Work item: Beginning with the line that holds "Computing times, on virtual CPUs of a shared AMD" in the data below, give again every line through the one that holds "One run is the wall time to compute the 8-atom", exactly as written.

[Saved entries]

Tetragonal Fe3CoMn2 from first principles

This crystal was built from Fe3CoNi2 (P4/mmm; itself made from NiFe by substitution) by replacing Ni by Mn.

The geometry is from PBEsol (our DFT code, 420 eV cutoff) under symmetry constraints. Values from the machine-learned potential MACE-MPA-0 follow a separate relaxation.

Computing times, on virtual CPUs of a shared Intel Xeon server
Method | k-points | One run
PBEsol (our DFT code) | 15×15×4 | 73 s on 1 CPU
MACE-MPA-0 | n/a | under 1 s on 1 CPU
PBEsol+DMFT (w2dynamics) | 20×20×4 | not given
One run is the wall time to compute the 6-atom cell from scratch, at fixed geometry with those k-points, plus any analysis of its bands, orbitals and charges, which differs between methods. DMFT's k-points and times are for primitive cells, which can have fewer atoms, and one run covers its bands and all the iterations of its loop.

The formation energy's elemental references include antiferromagnetic fcc Mn. Bulk Fe3CoMn2 was computed with parallel spins. At its relaxed geometry under PBEsol, the lower of two antiparallel starts ends within 15 meV per magnetic atom, so the true order is left open.

Property | Method and value
Formation energy (eV/atom) | MACE-MPA-0 gives 0.054
Volume per atom (Å³) | MACE-MPA-0 gives 11.12
Bulk modulus (GPa) | MACE-MPA-0 gives 116

Local-orbital PBEsol in the program CP2K has no result, as it didn't converge within the allowed steps. r2SCAN in our DFT code has no result, as it relaxes the crystal to another structure. Dynamical mean-field theory (PBEsol+DMFT in w2dynamics; U = 7.3 eV and J = 0.88 eV on Co d; U = 6.6 eV and J = 0.82 eV on Fe d; U = 6 eV and J = 0.76 eV on Mn d) describes the paramagnet at 600 K. Such results depend on U and J. The paramagnet is a Fermi liquid. It has a mass enhancement of 1.9 and unscreened d moments of up to 0.8 μB.

At 0 K, PBEsol finds no imaginary vibration at the zone centre.

The crystal is tetragonal (P4/mmm). Its primitive cell in POSCAR format:
Fe3CoMn2
1.0
2.4383 0 0
0 2.4383 0
0 0 10.4361
Fe Co Mn
3 1 2
Direct
0 0 0.8332
0 0 0.1668
0 0 0.5
0.5 0.5 0
0.5 0.5 0.3352
0.5 0.5 0.6648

W2Co3Cu2Ni (C2)

This crystal was modelled from W2Co3Ni3 (R32) by replacing 66.7% of the Ni by Cu in an ordered pattern.

r2SCAN: meta-GGA DFT (VASP), gave the structure
PBEsol: plane-wave DFT (VASP), relaxed for itself
SevenNet-0: machine-learned potential, relaxed for itself

Computing times, on virtual CPUs of a shared AMD EPYC server
Method | k-points | One run
r2SCAN (VASP) | 8×8×8 | not given
r2SCAN (GPAW) | 8×8×8 | 8.8 min on 8 CPUs
PBEsol (VASP) | 8×8×8 | not given
LAK (VASP) | 8×8×8 | not given
SevenNet-0 | n/a | under 1 s on 1 CPU
One run is the wall time to compute the 8-atom cell from scratch, at fixed geometry with those k-points, plus any analysis of its bands, orbitals and charges, which differs between methods.

The properties listed below are for a state with no moment on Co or Ni. The density of states is a broadened average over interpolated bands, and can be 20% or more from the value at the Fermi level itself.

{"space_group": "C2 (No. 5)", "abc_angstrom": [6.127, 6.812, 4.597], "angles": [90, 96.15, 90], "sites": [["Co", "4c", 0.1523, 0.1573, 0.7046], ["Co", "2a", 0, 0.6989, 0], ["Cu", "4c", 0.1292, 0.3793, 0.2518], ["Ni", "2b", 0, 0.727, 0.5], ["W", "4c", 0.2025, 0.0005, 0.2204]]}

Property | r2SCAN | PBEsol | SevenNet-0
Formation energy (eV/atom) | 0.216 | 0.073 | 0.096
Volume per atom (Å³) | 11.92 | 11.80 | 12.33
Density of states within 0.4 eV of E_F (states/eV per atom) | 0.56 | 0.61 | n/a

It has no band gap in r2SCAN. The force field EAM has no result, as it relaxes the crystal to another structure.

At 0 K, SevenNet-0 finds it unstable against strain. In r2SCAN it is unstable against its elements.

Crystal record: CaMg2NiSe4 (Fmmm)

This crystal was built from CaMg2MnSe4 (I4/mmm) by replacing Mn by Ni.

Method
Structure relaxed by HSE06 in the program VASP. Relaxed separately: r2SCAN (VASP) and the machine-learned potential MACE-MPA-0.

Task response:
Computing times, on virtual CPUs of a shared AMD EPYC server
Method | k-points | One run
r2SCAN (VASP) | 8×8×8 | not given
r2SCAN (GPAW) | 8×8×8 | 8.8 min on 8 CPUs
PBEsol (VASP) | 8×8×8 | not given
LAK (VASP) | 8×8×8 | not given
SevenNet-0 | n/a | under 1 s on 1 CPU
One run is the wall time to compute the 8-atom cell from scratch, at fixed geometry with those k-points, plus any analysis of its bands, orbitals and charges, which differs between methods.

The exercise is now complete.